Problem statement
From the geometric group theory post below, please list the three conditions that the sentence starting "If a group G acts on" places on how G acts on X.

Given text
++++++++
The fundamental theorem of geometric group theory, Part II: proof

1 Oct

A refresher from last week: If a group G acts on a proper geodesic metric space X properly discontinuously and cocompactly by isometries, then G is quasi-isometric to X. Moreover, G is finitely generated.

Yes, I put “proper geodesic metric space” in italics because I forgot it in the statement of the theorem last week. [Aside: actually, you only need “length space” there, and proper geodesic will follow by Hopf-Rinow. But let’s skip that and just go with proper geodesic.] I also added the second sentence (which isn’t really a moreover, it comes for free during the proof).

At the end of last week I defined proper: closed balls are compact. A space is geodesic if there is a shortest path between any two points which realizes the distance between those points. For instance, the plane is geodesic: you can just draw a line between any two points. But if you take away the origin from the plane, it’s not geodesic anymore. The distance between (1,1) and (-1,-1) is $2\sqrt{2}$ , but the line should go through the origin. There is no geodesic between those two points in this space.
++++++++
Data extract
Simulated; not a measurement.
{"series": "Films of Ni2B (space group I4/mcm) with diffuse faces", "what_changes": "the face and the current's direction", "about": "These values are gathered from the members' own records, and the series may have further members that aren't given here. A pair of members is compared in the methods that have both. The methods disagree on it if two put it in opposite orders, each by more than any stated margin, and it's otherwise too close to tell if one is within that margin. Signs are counted likewise. A percentage is null where the mean size is within the margin. Agreement between methods doesn't show that they're right.", "quantities": [{"quantity": "the resistivity at 10 nm and 295 K, in µΩ cm", "methods_and_checks": ["Plane-wave PAW DFT, on perfect crystals, each at its functional's own 0 K lattice. Each film or square line is a flawless single crystal at 295 K, with the bulk's bands, and with walls that are assumed to scatter every electron diffusely. Grain boundaries, liners, surface states and confinement are left out, so the narrowest widths only show that model's limit. It's solved in the relaxation-time approximation, in which each state takes the transport time of the nearest patch of the Fermi surface in the bulk's full Boltzmann solution for scattering by phonons. A mean is over 192 evenly spread orientations, as for long grains in series. This model passed its lab check on elemental metals' films. With diffuse faces the main method differed from 16 measured rises in resistivity of thin single-crystal films, of 6 elemental metals and nearly all from one laboratory, by 39% on average (12 too low), where our limit for passing is 50%, and gave about half of the one magnet's. It differed from 12 less certain values by a factor of 1.5 on average. An earlier study of this model missed a stricter limit on more films. Lines are unchecked. No compound has a firm check. The indices count a conventional cell whose a, b and c are 4.93, 4.93 and 4.21 Å."], "members": [{"member": "(001), with the current along [100]", "r²SCAN": 13.2, "PBEsol": 13.1, "RPBE": 14.6}, {"member": "(001), with the current at right angles to [100]", "r²SCAN": 13.2, "PBEsol": 13.1, "RPBE": 14.6}, {"member": "(100), with the current along [001]", "r²SCAN": 8.45, "PBEsol": 8.37, "RPBE": 9.77}, {"member": "(100), with the current at right angles to [001]", "r²SCAN": 12.0, "PBEsol": 12.0, "RPBE": 13.5}, {"member": "(110), with the current along [1-11]", "r²SCAN": 13.7, "PBEsol": 13.7, "RPBE": 15.1}, {"member": "(110), with the current at right angles to [1-11]", "r²SCAN": 10.4, "PBEsol": 10.3, "RPBE": 11.7}, {"member": "(101), with the current along [11-1]", "r²SCAN": 13.0, "PBEsol": 13.0, "RPBE": 14.4}, {"member": "(101), with the current at right angles to [11-1]", "r²SCAN": 13.0, "PBEsol": 13.0, "RPBE": 14.4}, {"member": "(111), with the current along [10-1]", "r²SCAN": 12.4, "PBEsol": 12.4, "RPBE": 13.9}, {"member": "(111), with the current at right angles to [10-1]", "r²SCAN": 14.3, "PBEsol": 14.3, "RPBE": 15.7}], "agreement": {"margin": 0.1, "all methods": {"on_each_member's_sign": {"agree": 10, "disagree": 0}, "on_each_pair's_order": {"agree": 39, "disagree": 0, "too_close_to_tell": 6}}, "PBEsol against r²SCAN": {"on_each_member's_sign": {"agree": 10, "disagree": 0}, "on_each_pair's_order": {"agree": 39, "disagree": 0, "too_close_to_tell": 6}, "mean_difference": -0.038, "mean_absolute_difference_as_percent_of_the_mean_size": 0.3, "mean_absolute_difference_in_changes_between_members_as_percent_of_their_mean_size": 2.8}, "RPBE against r²SCAN": {"on_each_member's_sign": {"agree": 10, "disagree": 0}, "on_each_pair's_order": {"agree": 43, "disagree": 0, "too_close_to_tell": 2}, "mean_difference": 1.4, "mean_absolute_difference_as_percent_of_the_mean_size": 11.3, "mean_absolute_difference_in_changes_between_members_as_percent_of_their_mean_size": 3.6}}}]}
++++++++
Solution
- properly discontinuously
- cocompactly
- by isometries